When Standard & Poor's downgraded US government bonds in 2011, the financial markets took no notice and the two other agencies left it hanging out to dry.
S&P downgraded Greece's government bonds only months after its budget cover-up became public in 2009.
All three agencies downgraded Britain's bonds immediately after Brexit, but market yields (interest rates) on those securities actually fell.
So it's not at all clear that a downgrading of our credit rating would do anything much to increase the interest rate at which our government can borrow.
And while it's technically true a downgrading of Australia's "sovereign" credit rating would flow on to the ratings of our banks, it's not clear this would increase their borrowing costs abroad, nor that there would be any flow-on to home buyers and small businesses.
While Labor's Chalmers was telling anyone who'd listen of the disaster about to befall everyone with a mortgage, the chief executive of ANZ Bank, Shayne Elliott, was telling his shareholders that a downgrade had already been priced into the funding costs for Australian banks.
Should the banks actually pass on that increase on to their customers, it would tell us less about the Turnbull government's budget failings than about the failure of successive governments – Labor included – to do enough to encourage greater competition between the big four banks, generous party donors that they are.

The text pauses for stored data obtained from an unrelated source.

With a band gap of around 2.47 eV, CsPbBr2.1Cl0.9 is a semiconductor. Eg(Rb2SnBr5.5I0.5) = 2.29 eV. The valence and conduction bands of CsPbBr1.8Cl1.2 are separated by approximately 2.53 eV. The band gap in CuBi(PSe3)2 amounts to 1.2 eV. How wide is the band gap in silver bismuth diselenide? It's about 0.6 eV. Bismuth tellurium iodide (BiTeI) (Eg = 0.38 eV) is a narrow-gap material. Bi2Ga4O9 (Eg = 2.75 eV) is a semiconductor. It takes 3.49 eV to lift an electron across the band gap of BiGaTeO6. Bismuth selenide iodide is a semiconductor. Its band gap is about 1.32 eV. Nb3Bi is a metallic conductor, and has no band gap.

Band gap
- Ir3La7: 0 eV
- IrAs2: 1.0 eV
Values from experiment

composition, source, cohesive energy [eV per atom]
"Hg (solid, at melting point, 234.3 K)", lab-measured, 0.69
Pt (standard enthalpy of sublimation), lab-measured, 5.841
"I (atomisation enthalpy at 298 K, from standard state, 298 K)", lab-measured, 1.1065
FeS (NiAs type), lab-measured, 4.14
In, lab-measured, 2.7
Hf (α (hcp)), lab-measured, 6.44
Na (bcc), lab-measured, 1.113
Te (0 K), lab-measured, 2.05
BaBr2, lab-measured, 4.04
"Sb (heat of sublimation at 298 K, 298 K)", lab-measured, 2.72
Ru (standard sublimation enthalpy), lab-measured, 6.73
MnCl2, lab-measured, 3.5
Measured properties

According to lab measurements, Sn (β, tetragonal, A5) has a melting point of 505.12 K.
In the laboratory, AgTlSe2 shows a melting point of 600 K.
In the laboratory, As2S3 (monoclinic) shows a melting point of 583.15 K.
According to lab measurements, Si (diamond) has a melting point of 1693 K.
According to lab measurements, Cu (99+% purity) has a melting point of 1355 K.
In the laboratory, AlCl3 (above 433 K boiling (sublimation) point, so under slight pressure) shows a melting point of 463 K.
According to lab measurements, H3PO2 has a melting point of 299.7 K.
In the laboratory, NaAlSi3O8 shows a melting point of 1372 K.
In the laboratory, K (bcc) shows a melting point of 336.7 K.
According to lab measurements, P3N3F6 (cyclic trimer) has a melting point of 299 K.
According to lab measurements, AgBr (cubic) has a melting point of 700 K.
According to lab measurements, Pr (bcc) has a melting point of 1208 K.
According to lab measurements, Re (P63/mmc, hcp) has a melting point of 3460 K.
According to lab measurements, Na2SO4(H2O)7 (incongruent, metastable phase) has a melting point of 296.62 K.
According to lab measurements, VN (cubic, unreliable, nitrogen loss on heating) has a melting point of 2450 K.
In the laboratory, LiF (W-doped scintillator) shows a melting point of 1133 K.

Measured properties

[measured] Y3Fe5O12 (along [111], 298 K): saturation magnetostriction = -3 10⁻⁶
[measured] Mn0.40Fe2.60O4 (along [111], 173 K): saturation magnetostriction = 92 10⁻⁶
[measured] Co67Ni3Fe4Mo2B12Si12 (amorphous): saturation magnetostriction = 0.5 10⁻⁶
[measured] TbNi0.4Fe1.6 (298 K): saturation magnetostriction = 1151 10⁻⁶
[measured] Mn0.85Fe2.15O4 (along [100], 300 K): saturation magnetostriction = -14 10⁻⁶
[measured] Fe76Mn4P13C7 (amorphous, melt-quenched ribbon, 298 K): saturation magnetostriction = 21.1 10⁻⁶
[measured] Ni3Fe (atomically ordered, along [111], 298 K): saturation magnetostriction = 12 10⁻⁶
[measured] Tb0.5Dy0.5 (P63/mmc, hcp, under 4.89 MPa axial prestress, along b, 77 K): saturation magnetostriction = 5300 10⁻⁶
[measured] Fe0.957Mo0.043 (along [100], 293 K): saturation magnetostriction = 39 10⁻⁶
[measured] Fe56Co7Ni7Zr8Nb2B20 (amorphous, bulk metallic glass, annealed 300 s at 800 K): saturation magnetostriction = 13 10⁻⁶
[measured] Fe2.4Ti0.6O4 (titanomagnetite): saturation magnetostriction = 100 10⁻⁶
[measured] Ni (purity above 98%): saturation magnetostriction = -37 10⁻⁶
[measured] CuFe2O4 (polycrystal, approximate, 298 K): saturation magnetostriction = -15 10⁻⁶
[measured] Ni95.6Co0.8W3.35 (polycrystal, 90 K): saturation magnetostriction = -18 10⁻⁶
[measured] Fe87Al13: saturation magnetostriction = 40 10⁻⁶
[measured] Co0.5Mn0.5Fe2O4 (along [100], 77 K): saturation magnetostriction = -440 10⁻⁶
[measured] Li0.5Fe2.5O4 (spinel, parallel to applied field): saturation magnetostriction = -18 10⁻⁶
[measured] Fe76Mo4P13C7 (amorphous, melt-quenched ribbon, 298 K): saturation magnetostriction = 17.9 10⁻⁶
[measured] Fe (Im-3m, bcc, along [111]): saturation magnetostriction = -21.2 10⁻⁶
[measured] Fe0.311Co0.245Ni0.444 (longitudinal, approximate, nominal composition 30Fe-25Co-45Ni wt%): saturation magnetostriction = 12 10⁻⁶
[measured] Ni85.6Co0.5Fe10.0Cr3.9 (polycrystal, 90 K): saturation magnetostriction = -6 10⁻⁶
[measured] Ni: saturation magnetostriction = -36 10⁻⁶
[measured] CuFe2O4 (polycrystal, 298 K): saturation magnetostriction = -10 10⁻⁶
[measured] Ni70Co30 (approximate value, 298 K): saturation magnetostriction = -20 10⁻⁶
[experimental] FeSO4(H2O)7 (melanterite): unit cell = a = 14.07 Å, b = 6.5 Å, c = 11.04 Å
[experimental] UNCl (P4/nmm, PbFCl type): unit cell = a = 3.98 Å, c = 6.81 Å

compound, source, Néel temperature [K]
"TlFeS2 (C2/m, by magnetic susceptibility, on a single crystal)", measured, 196
"LiV(GeO3)2 (P21/c, by nuclear magnetic resonance, on a single crystal)", measured, 24.4
"Cu2Ge2Pr (I4/mmm, from the specific heat)", measured, 15
"B4NdRh4 (P42/nmc, roughly, of the Nd moments, by neutron diffraction, for Nd)", measured, 1.5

Table 8. Band gap of some solids
Material	E_g (eV)
BaY₂NiO₅	2.3
LuMnO₃	1.1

Consider RbZnAgS₂, which has a bandgap of 2.05 eV. What is the bandgap of Zn₂In₂S₅? It is 2.62 eV. What is the bandgap of Ni₃ZnN? It has none, as it is a metal. It takes around 2.12 eV to lift an electron across the bandgap of Cs₂ZnSn₃Se₈. Zn₂NF exhibits a bandgap of approximately 2.8 eV. The conduction band of Cu₂ZnSiTe₄ lies around 1.47 eV above its valence band. Cu1.85Zn0.66Cd0.44SnS4.1 exhibits a bandgap of around 1.41 eV. CaMgZnN₂ is characterized by a bandgap of around 2.45 eV. It takes 2.65 eV to lift an electron across the bandgap of ZnHg₃S₂Cl₄. How wide is the bandgap in Zn0.25Mn0.75Ga2Se4? It's around 2.52 eV.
formula & method & bulk modulus [GPa] \\
\hline
MnFe2O4 (Fd-3m, spinel) & experiment & 185 \\
Sn & experiment & 52.3 \\
CuFeO2 (powder, delafossite, 3rd-order Birch-Murnaghan fit) & experiment & 156 \\
BaF2 (300 K) & experiment & 56.4 \\
Be2B (ceramic) & experiment & 126 \\
GeO2 (P42/mnm, rutile, isothermal, K' assumed 7) & experiment & 258 \\
LiNbO3 (isothermal) & experiment & 134 \\
Cu2O (powder, cuprite, isothermal) & experiment & 131 \\
Bi (trigonal, Reuss value from single-crystal elastic constants, 298 K) & experiment & 33.7 \\
Al & experiment & 72.1 \\
Na0.62WO3 (cubic, adiabatic, from single-crystal elastic constants, 508 K) & experiment & 219 \\
TiC (298 K) & experiment & 241 \\
CaMgSi2O6 (diopside, 300 K) & experiment & 114 \\
KCl (Fm-3m, NaCl structure, 298 K) & experiment & 18.19 \\
Nd (adiabatic, 293 K) & experiment & 32 \\
Al (representative value) & experiment & 70 \\
KAl(SeO4)2(H2O)12 (alum, from single-crystal elastic constants, 298 K) & experiment & 14.2 \\
K (low temperature) & experiment & 3.8 \\
La0.83Sr0.17MnO3 (zero field, below 285 K structural transition, 270 K) & experiment & 138 \\
NaAl3Si3O10(OH)2 (paragonite, K0' = 5.5) & experiment & 53 \\
Ag0.98Au0.02 (294 K) & experiment & 103.5 \\
ZnS (cubic, from single-crystal elastic constants, 298 K) & experiment & 76.7 \\
CaMg(CO3)2 (dolomite, isotropic polycrystalline average) & experiment & 94.9 \\
K2NaGaF6 & experiment & 51.3 \\
LiTaO3 (trigonal, Hill average of measured adiabatic single-crystal elastic constants, 298 K) & experiment & 126.36 \\
Ag (from single-crystal elastic constants, 800 K) & experiment & 91.8 \\
LiF & experiment & 66.5 \\
Th (80 K) & experiment & 58 \\
Ti0.716Al0.284 (P63/mmc, α2) & experiment & 131 \\
NH4Br (solid, from single-crystal elastic constants, cubic, 300 K) & experiment & 16.6 \\
Cu (annealed) & experiment & 137 \\
LiF (from single-crystal elastic constants, 292 K) & experiment & 69.4 \\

Measurements on HgTe (F-43m, sphalerite, 0 K) yield a Debye temperature of 142 K. Measurements on USn3 (powder, Mössbauer lattice temperature at the Sn site, using bare 119Sn mass) yield a Debye temperature of 250 K. Measurements on Ni (bulk value, not surface) yield a Debye temperature of 390 K. Measurements on SiC (calorimetric) yield a Debye temperature of 1130 K. By experiment, one obtains for La (from low-temperature heat capacity, calorimetric) a Debye temperature of 142 K. Measurements on Cu (from elastic constants measured near 0 K, elastic) yield a Debye temperature of 344 K. By experiment, one obtains for Nd3Ga5O12 (Ia-3d, garnet, from room-temperature elastic constants, elastic, 293 K) a Debye temperature of 512.2 K.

What is the bandgap of CuGe₂P₃? It is around 0.9 eV.

What is the bandgap of CrPS₄ (C2)? It is about 2.0 eV.

KSbP₂S₆'s bandgap is approximately 2.9 eV.

CuPS₃ has a bandgap of 2.2 eV.

It takes around 0.28 eV to lift an electron across the bandgap of As0.7P0.3.

The valence and conduction bands of tricadmium diphosphide (Cd₃P₂) are separated by 0.55 eV.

| Compound | Band gap (eV) |
|---|---|
| CdO | 0.84 |
| Te2P2O9 | 4.3 |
Measured properties

Ge (acceptor, ground-state ionization energy, for Ga) by measurement -> defect level above the valence band 11.3 meV
GaAs (double acceptor, 0/- level, from photoionisation onset below 10 K, for Ga antisite (Ga on As site)) by measurement -> defect level above the valence band 78 meV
Task: give the experimental result for Mn5O8 (C2/m, monoclinic, 293 K).
Answer: density 4.85 g/cm³

Q: What density has been measured for Zn(BO2)2?
A: 4.2 g/cm³.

Experimental results

Q: What unit cell has been measured for C6H9O2N3 (P212121, 105 K)?
A: a = 5.15 Å, b = 7.22 Å, c = 18.84 Å, 8.8 Å³ per atom.

Task: give the experimental result for BaCO3 (Pnma).
Answer: unit cell a = 6.43 Å, b = 5.31 Å, c = 8.9 Å, 15.2 Å³ per atom

Q: What unit cell has been measured for MnO2 (P42/mnm)?
A: a = 4.4 Å, c = 2.87 Å.

Task: give the experimental result for Zn0.9725Cd0.0275S (F-43m, 298 K).
Answer: unit cell a = 5.42 Å

Q: What unit cell has been measured for Mg(GaO2)2 (Fd-3m)?
A: a = 8.29 Å.

Q: What unit cell has been measured for C5H6O2N2 (Ibam, 100 K)?
A: a = 13.19 Å, b = 13.21 Å, c = 6.21 Å, 9.0 Å³ per atom.

Task: give the experimental result for Ag2H13C5I3N2 (P21/c, 293 K).
Answer: unit cell 13.6 Å³ per atom

Q: What unit cell has been measured for Ga2SbTe4Cl7 (P21/c, 123 K)?
A: 30.9 Å³ per atom.

Q: What unit cell has been measured for Er2Ti2O7 (Fd-3m, powder, cubic pyrochlore, 300 K)?
A: a = 10.09 Å.

Q: What unit cell has been measured for Sr3Fe2Cl2O5 (I4/mmm, powder)?
A: a = 3.95 Å, c = 23.8 Å.

Q: What unit cell has been measured for FeH8C6N4O3 (P-1, 110 K)?
A: 11.0 Å³ per atom.

Task: give the experimental result for UO2 (Fm-3m, powder).
Answer: unit cell a = 5.47 Å

Q: What unit cell has been measured for CuS (P63/mmc)?
A: a = 3.8 Å, c = 16.43 Å, 17.1 Å³ per atom.

Task: give the experimental result for La0.33Y0.67H2 (Fm-3m).
Answer: unit cell a = 5.38 Å

Q: What unit cell has been measured for Ta0.8Fe1.2P (Pnma)?
A: a = 6.09 Å, b = 3.58 Å, c = 6.95 Å.

Q: What unit cell has been measured for FeAsH4O6 (Pbca, 293 K)?
A: a = 8.94 Å, b = 10.07 Å, c = 10.34 Å, 9.7 Å³ per atom.

Q: What unit cell has been measured for RhSi (Pnma, powder)?
A: b = 3.07 Å.

Task: give the experimental result for ZnH8C3N2O6 (Pna21, 290 K).
Answer: unit cell a = 8.67 Å, b = 7.75 Å, c = 11.55 Å, 9.7 Å³ per atom

Q: What unit cell has been measured for C5H13O3P (P21/c, 100 K)?
A: a = 6.86 Å.

Task: give the experimental result for YCuGe (P63mc, polycrystal).
Answer: unit cell a = 4.22 Å, c = 7.33 Å

Task: give the experimental result for CH3O3N3 (P43212, 100 K).
Answer: unit cell a = 4.87 Å, c = 32.27 Å, 9.6 Å³ per atom

Q: What unit cell has been measured for VCdO3 (Pnma)?
A: a = 14.3 Å, b = 3.6 Å, c = 5.2 Å, 13.4 Å³ per atom.

Q: What unit cell has been measured for ZnO (P63mc, ceramic, wurtzite)?
A: a = 3.25 Å, c = 5.21 Å.

Task: give the experimental result for MoF3 (R-3c).
Answer: unit cell a = 5.21 Å, c = 14.41 Å, 14.1 Å³ per atom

Zinc silicon arsenide is a semiconductor whose forbidden gap is 1.7 eV. Another example is Zn0.88Mn0.12Te, with a forbidden gap of around 2.32 eV. The conduction band of Zn₂Mo₃O₈ lies 1.9 eV above its valence band. Another example is zinc selenogallate (ZnGa₂Se₄), with a forbidden gap of around 2.2 eV.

Values from experiment

- Na2Si4O9(H2O)5 (makatite): density (lab-measured) 2.1 g/cm³
- Ag3AuTe2 (I4132, petzite): density (lab-measured) 9.1 g/cm³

Sn3N4 and Th3N4 have band gaps of 1.55 and 1.7 eV, respectively. The accepted value for the band gap of Mg3N2 is 2.8 eV. Take the band gap of Li3N to be 2.2 eV.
- Mn0.26Cr0.49S (Fm-3m, α, quenched from 1150 C): unit cell (lab-measured) a = 5.105 Å
- CrOBr (orthorhombic): unit cell (lab-measured) a = 3.86 Å, b = 3.23 Å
## ZnTe (acceptor, for excess Te)
Measured results
defect level above the valence band: 7 kcal/mol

Y5Tl3 | experimental | melting point 1470 °C
Rb2UCl6 | experimental | melting point 676 °C
TiN (ceramic) | experimental | melting point 3090 °C
FeS | experimental | melting point 1190 °C
Bi2O3 (δ (cubic fluorite)) | experimental | melting point 825 °C
U6Mn (incongruent, peritectic decomposition) | experimental | melting point 726 °C
RbF | experimental | melting point 793 °C
Al2O3 (R-3c, ceramic, α, ~99% pure) | experimental | melting point 2050 °C
HfC | experimental | melting point 3910 °C
Pb2MoO5 | experimental | melting point 950 °C
CaCl2(H2O)6 (hydrate loses water, 6 to 2) | experimental | melting point 30 °C
Tl2PdCl4 (incongruent) | experimental | melting point 359 °C
Ne (solid) | experimental | melting point -249 °C
AsI3 (R-3, trigonal, D0_5 type) | experimental | melting point 144 °C
Lu2Si2O7 (Ce-doped) | experimental | melting point 1900 °C
CaCl2(H2O)2 | experimental | melting point 176 °C
B12As2 | experimental | melting point 2030 °C
B5H9 | experimental | melting point -46 °C
InAs6S7Te3 (incongruent) | experimental | melting point 377 °C
CaAl4O7 (incongruent) | experimental | melting point 1790 °C
LaB6 | experimental | melting point 2770 °C
S (orthorhombic, rapidly heated, metastable melting) | experimental | melting point 113 °C
LaBr3 | experimental | melting point 783 °C
ZnSe | experimental | melting point 1500 °C
Li4SiO4 | experimental | melting point 1260 °C
CoSe (P63/mmc, NiAs type, congruent) | experimental | melting point 1060 °C
NaNO2 (Imm2) | experimental | melting point 284 °C
FeO (wuestite) | experimental | melting point 1370 °C
B12H16 | experimental | melting point 65 °C
WC (hexagonal) | experimental | melting point 2750 °C
RbBr | experimental | melting point 689 °C
Al (on freezing, in porcelain crucible, metal not fully pure) | experimental | melting point 657 °C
InTe ($E_g$ = 0.22 eV) is a narrow-gap material. $E_g$(CsInSe2) = 2.81 eV. With a band gap of 1.9 eV, InS is a semiconductor. The band gap in In4Te3 amounts to 0.48 eV. InAs ($E_g$ = 0.36 eV) is a narrow-gap material. For Ce2CoIn8, the band gap is zero.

It suits neither the government nor the opposition to admit that the rating agencies' pressure on us to cut government spending is diametrically opposed to the advice we're getting from the two genuine international economic authorities, the International Monetary Fund and the Organisation for Economic Co-operation and Development.
Their advice is that, with our economy weaker than it should be, we still have plenty of "fiscal space" to strengthen the economy by borrowing to finance increased spending on worthwhile infrastructure.
All this is why I say that, these days, the economic significance of our credit rating is long gone.
It retains much political significance, however.
Governments – federal and state – still live in fear of a downgrade simply because they know their political opponents would parade this as a disaster for the government, the economy and public and private borrowers, as well as objective, authoritative proof that they are utterly hopeless economic managers.
Credit ratings are now little more than something the politicians use to slag each other off.
This is why I'm sorry we weren't downgraded this week. Only when the public experiences the ratings agencies' inability to have much effect on the interest rates we pay will they lose their power over our governments, and the pollies lose credit ratings as a political football.